WORK ITEM => Set down the full listing exactly, character for character.

INFORMATION SHOWN =>
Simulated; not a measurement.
{"formula": "V4SnGeN2", "space_group": "P-6m2", "property": "Mössbauer parameters", "of": {"nucleus": "119Sn"}, "method": {"name": "r²SCAN", "program": "dft", "known_error": "In our tests its isomer shifts missed 27 measured ones by 0.12 mm/s on average, and its splittings were typically a quarter off, and too large for tin(II)."}, "notes": ["The parameters are for atoms at rest. Velocities are for the γ ray of 23.87 keV. The splitting has the sign of eQVzz, for the excited level's tabulated quadrupole moment Q of −132 mb (Stone, IAEA, INDC(NDS)-0833, 2021).", "The hyperfine field rests on the calculated magnetic order, leaves out its orbital and dipolar parts, and isn't given as a value. At Sb in Pd₂MnSb it was 15% too large (Phys. Rev. C 13, OSTI 7362589).", "The isomer shift is against CaSnO₃ or SnO₂, from the density at the nucleus by a straight line that is fitted to the measured shifts of 27 sites. How well it ranks similar crystals hasn't been tested.", "Spin–orbit coupling is left out, which can move the gradients at and beside Sn. In our tests it moved some heavy elements' by next to nothing, and Bi's in Bi₂Se₃ by over half.", "The gradients are those of the magnetic state, whose order, uneven filling of the orbitals or slight distortion can give a site a gradient or an asymmetry that the structure's symmetry forbids.", "The remaining notes are on the crystal's structure and ground state.", "r²SCAN can give a metal moments that are too large, or that the real one lacks, and can choose the wrong order."], "structure": {"cell": {"a": 3.071, "c": 12.547}, "sites": [["V", "2g", 0, 0, 0.3404], ["V", "2h", "1/3", "2/3", 0.1803], ["Sn", "1a", 0, 0, 0], ["Ge", "1d", "1/3", "2/3", 0.5], ["N", "2i", "2/3", "1/3", 0.2595]], "relaxed_in": "r²SCAN", "starting_structure": "a calculated one from the Open Quantum Materials Database"}, "values": {"sites": {"Sn": {"isomer_shift_mm_per_s": 1.95, "quadrupole_splitting_mm_per_s": 2.35, "Vzz_1e21_V_per_m2": -28.4, "asymmetry": 0, "Vzz_axis": "along c", "contact_hyperfine_field_T": null}}}, "ground_state": {"method": "r²SCAN", "program": "dft", "energy_above_hull_meV_per_atom": 105, "magnetic_order": "ferrimagnetic"}, "notes_on_the_results": {"notes": ["At Sn the calculation gives a contact hyperfine field of −36.2 T, counted as positive along the crystal's net spin moment.", "By Löwdin's projections, Sn's valence shell holds 1.43 s and 2.93 p electrons, of which the p orbital along the axis of Vzz holds 1.26 electrons, and the two across it 0.83 each on average. These counts move charge from anions to cations, so they compare only between sites with like neighbours, and to about 0.03 electron. In our tests such counts followed large changes of a gradient, but not always those of about 10%. In a few test crystals an s electron was worth about +3.6 mm/s of shift, and a p electron −0.4."]}, "run_times": {"this_property": ["r²SCAN single point with electric field gradients, 2 runs (8 atoms, spin-polarised): 89 s (2,205 k-points) and 2.2 min (5,103 k-points) on 16 vCPUs (Intel Xeon).", "r²SCAN single point (8 atoms, 1,024 k-points, spin-polarised): 2.7 min on 4 vCPUs (Intel Xeon).", "Together these used 70 vCPU-minutes."]}}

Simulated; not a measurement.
{"formula": "FePt5", "space_group": "P4/mmm", "property": "magnetic ground state among collinear orders", "method": {"name": "r²SCAN", "program": "dft", "known_error": "On metals of V to Ni other than oxides and halides in our tests, it told rightly whether a magnet has a net moment or is an antiferromagnet in 82 of 96, made strong magnets' net moments 14% too large on average, and gave moments to 13 of 22 that have no magnetic order. Its competing phases and elements may have used any of our builds. Put on one zero, their energies agreed within 0.13 meV per atom in nine of ten, but about one magnetic run in fifty ended in another state."}, "notes": ["The moments are spins alone, and a site's is that within a sphere whose radius is about 0.4 of its atom's shortest bond.", "A label such as Pt1 counts that element's sites, in the structure's order.", "The values with spin–orbit coupling rest on a further run, with no atom moved and the spins started along c. All the others leave it out.", "Moments that are too large can reverse the polarisation's sign, as they do in iron.", "r²SCAN puts the magnetic metals Cr, Fe and Co too low in energy beside many of their compounds, so one that has been made can seem unstable, most of all where that element is among its competing phases.", "In our tests r²SCAN made most magnetic metals' net moments too large, a few by over half. A weak moment can be several times too large, and even a large one may not be real."], "caution": "Some of these results are doubtful; see the notes after them.", "values": {"magnetic_order": "ferromagnetic", "kind_of_order_is_decided_in_this_method": false, "net_moment_μB_per_formula_unit": 4.69, "magnetisation_T": 0.61, "site_moments_μB": {"Fe": 3.35, "Pt1": 0.27, "Pt2": 0.22, "Pt3": 0.37}, "spin_polarisation_at_fermi_level_percent": -19, "with_spin_orbit": {"sizes_of_spin_moments_μB": {"Fe": 3.33, "Pt": {"from": 0.15, "to": 0.33}}, "net_spin_moment_μB_per_formula_unit": 4.33}, "without_it_on_the_same_k_points": {"sizes_of_spin_moments_μB": {"Fe": 3.34, "Pt": {"from": 0.17, "to": 0.35}}, "net_spin_moment_μB_per_formula_unit": 4.48}, "list_of_orders": [{"order": "parallel spins", "energy_meV_per_magnetic_atom": 0}, {"order": "spins opposed in none of the Fe–Fe pairs at 2.75 Å and all at 11.80 Å", "energy_meV_per_magnetic_atom": 7.7}, {"order": "spins opposed in 1/4 of the Fe–Fe pairs at 2.75 Å and none at 11.80 Å", "energy_meV_per_magnetic_atom": 70}, {"order": "spins opposed in all of the Fe–Fe pairs at 2.75 Å and all at 11.80 Å", "energy_meV_per_magnetic_atom": 79}]}, "structure": {"cell": {"a": 2.749, "c": 11.801}, "sites": [["Fe", "1a", 0, 0, 0], ["Pt", "1d", 0.5, 0.5, 0.5], ["Pt", "2g", 0, 0, 0.3294], ["Pt", "2h", 0.5, 0.5, 0.1533]], "relaxed_in": "r²SCAN", "starting_structure": "a calculated one from the Alexandria database"}, "ground_state": {"method": "r²SCAN", "program": "dft", "energy_above_hull_meV_per_atom": 78}, "notes_on_the_results": {"notes": ["By their coarse meshes of k-points, the list's energies can be several meV off.", "The polarisation is averaged over about 0.1 eV, and is negative since it favours the minority spin.", "The crystal lies 78 meV per atom above another structure of this formula, one from OQMD in space group Cmmm.", "The magnetic order is undecided, since the lowest states are too close to rank with confidence. One of them has opposed spins and no net moment, and the values are for another.", "This is the lowest state found from 11 collinear starts. The list's distances and energies, per Fe, are from rougher runs with fewer k-points, on the structure relaxed from parallel spins. With the full k-points, and relaxed only where that promised a gain, the best other state lies 2.8 meV per Fe higher. The list leaves out further states, from +80 up."]}}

RESULT OF THE TASK =>
Simulated; not a measurement.
{"formula": "V4SnGeN2", "space_group": "P-6m2", "property": "Mössbauer parameters", "of": {"nucleus": "119Sn"}, "method": {"name": "r²SCAN", "program": "dft", "known_error": "In our tests its isomer shifts missed 27 measured ones by 0.12 mm/s on average, and its splittings were typically a quarter off, and too large for tin(II)."}, "notes": ["The parameters are for atoms at rest. Velocities are for the γ ray of 23.87 keV. The splitting has the sign of eQVzz, for the excited level's tabulated quadrupole moment Q of −132 mb (Stone, IAEA, INDC(NDS)-0833, 2021).", "The hyperfine field rests on the calculated magnetic order, leaves out its orbital and dipolar parts, and isn't given as a value. At Sb in Pd₂MnSb it was 15% too large (Phys. Rev. C 13, OSTI 7362589).", "The isomer shift is against CaSnO₃ or SnO₂, from the density at the nucleus by a straight line that is fitted to the measured shifts of 27 sites. How well it ranks similar crystals hasn't been tested.", "Spin–orbit coupling is left out, which can move the gradients at and beside Sn. In our tests it moved some heavy elements' by next to nothing, and Bi's in Bi₂Se₃ by over half.", "The gradients are those of the magnetic state, whose order, uneven filling of the orbitals or slight distortion can give a site a gradient or an asymmetry that the structure's symmetry forbids.", "The remaining notes are on the crystal's structure and ground state.", "r²SCAN can give a metal moments that are too large, or that the real one lacks, and can choose the wrong order."], "structure": {"cell": {"a": 3.071, "c": 12.547}, "sites": [["V", "2g", 0, 0, 0.3404], ["V", "2h", "1/3", "2/3", 0.1803], ["Sn", "1a", 0, 0, 0], ["Ge", "1d", "1/3", "2/3", 0.5], ["N", "2i", "2/3", "1/3", 0.2595]], "relaxed_in": "r²SCAN", "starting_structure": "a calculated one from the Open Quantum Materials Database"}, "values": {"sites": {"Sn": {"isomer_shift_mm_per_s": 1.95, "quadrupole_splitting_mm_per_s": 2.35, "Vzz_1e21_V_per_m2": -28.4, "asymmetry": 0, "Vzz_axis": "along c", "contact_hyperfine_field_T": null}}}, "ground_state": {"method": "r²SCAN", "program": "dft", "energy_above_hull_meV_per_atom": 105, "magnetic_order": "ferrimagnetic"}, "notes_on_the_results": {"notes": ["At Sn the calculation gives a contact hyperfine field of −36.2 T, counted as positive along the crystal's net spin moment.", "By Löwdin's projections, Sn's valence shell holds 1.43 s and 2.93 p electrons, of which the p orbital along the axis of Vzz holds 1.26 electrons, and the two across it 0.83 each on average. These counts move charge from anions to cations, so they compare only between sites with like neighbours, and to about 0.03 electron. In our tests such counts followed large changes of a gradient, but not always those of about 10%. In a few test crystals an s electron was worth about +3.6 mm/s of shift, and a p electron −0.4."]}, "run_times": {"this_property": ["r²SCAN single point with electric field gradients, 2 runs (8 atoms, spin-polarised): 89 s (2,205 k-points) and 2.2 min (5,103 k-points) on 16 vCPUs (Intel Xeon).", "r²SCAN single point (8 atoms, 1,024 k-points, spin-polarised): 2.7 min on 4 vCPUs (Intel Xeon).", "Together these used 70 vCPU-minutes."]}}

Simulated; not a measurement.
{"formula": "FePt5", "space_group": "P4/mmm", "property": "magnetic ground state among collinear orders", "method": {"name": "r²SCAN", "program": "dft", "known_error": "On metals of V to Ni other than oxides and halides in our tests, it told rightly whether a magnet has a net moment or is an antiferromagnet in 82 of 96, made strong magnets' net moments 14% too large on average, and gave moments to 13 of 22 that have no magnetic order. Its competing phases and elements may have used any of our builds. Put on one zero, their energies agreed within 0.13 meV per atom in nine of ten, but about one magnetic run in fifty ended in another state."}, "notes": ["The moments are spins alone, and a site's is that within a sphere whose radius is about 0.4 of its atom's shortest bond.", "A label such as Pt1 counts that element's sites, in the structure's order.", "The values with spin–orbit coupling rest on a further run, with no atom moved and the spins started along c. All the others leave it out.", "Moments that are too large can reverse the polarisation's sign, as they do in iron.", "r²SCAN puts the magnetic metals Cr, Fe and Co too low in energy beside many of their compounds, so one that has been made can seem unstable, most of all where that element is among its competing phases.", "In our tests r²SCAN made most magnetic metals' net moments too large, a few by over half. A weak moment can be several times too large, and even a large one may not be real."], "caution": "Some of these results are doubtful; see the notes after them.", "values": {"magnetic_order": "ferromagnetic", "kind_of_order_is_decided_in_this_method": false, "net_moment_μB_per_formula_unit": 4.69, "magnetisation_T": 0.61, "site_moments_μB": {"Fe": 3.35, "Pt1": 0.27, "Pt2": 0.22, "Pt3": 0.37}, "spin_polarisation_at_fermi_level_percent": -19, "with_spin_orbit": {"sizes_of_spin_moments_μB": {"Fe": 3.33, "Pt": {"from": 0.15, "to": 0.33}}, "net_spin_moment_μB_per_formula_unit": 4.33}, "without_it_on_the_same_k_points": {"sizes_of_spin_moments_μB": {"Fe": 3.34, "Pt": {"from": 0.17, "to": 0.35}}, "net_spin_moment_μB_per_formula_unit": 4.48}, "list_of_orders": [{"order": "parallel spins", "energy_meV_per_magnetic_atom": 0}, {"order": "spins opposed in none of the Fe–Fe pairs at 2.75 Å and all at 11.80 Å", "energy_meV_per_magnetic_atom": 7.7}, {"order": "spins opposed in 1/4 of the Fe–Fe pairs at 2.75 Å and none at 11.80 Å", "energy_meV_per_magnetic_atom": 70}, {"order": "spins opposed in all of the Fe–Fe pairs at 2.75 Å and all at 11.80 Å", "energy_meV_per_magnetic_atom": 79}]}, "structure": {"cell": {"a": 2.749, "c": 11.801}, "sites": [["Fe", "1a", 0, 0, 0], ["Pt", "1d", 0.5, 0.5, 0.5], ["Pt", "2g", 0, 0, 0.3294], ["Pt", "2h", 0.5, 0.5, 0.1533]], "relaxed_in": "r²SCAN", "starting_structure": "a calculated one from the Alexandria database"}, "ground_state": {"method": "r²SCAN", "program": "dft", "energy_above_hull_meV_per_atom": 78}, "notes_on_the_results": {"notes": ["By their coarse meshes of k-points, the list's energies can be several meV off.", "The polarisation is averaged over about 0.1 eV, and is negative since it favours the minority spin.", "The crystal lies 78 meV per atom above another structure of this formula, one from OQMD in space group Cmmm.", "The magnetic order is undecided, since the lowest states are too close to rank with confidence. One of them has opposed spins and no net moment, and the values are for another.", "This is the lowest state found from 11 collinear starts. The list's distances and energies, per Fe, are from rougher runs with fewer k-points, on the structure relaxed from parallel spins. With the full k-points, and relaxed only where that promised a gain, the best other state lies 2.8 meV per Fe higher. The list leaves out further states, from +80 up."]}}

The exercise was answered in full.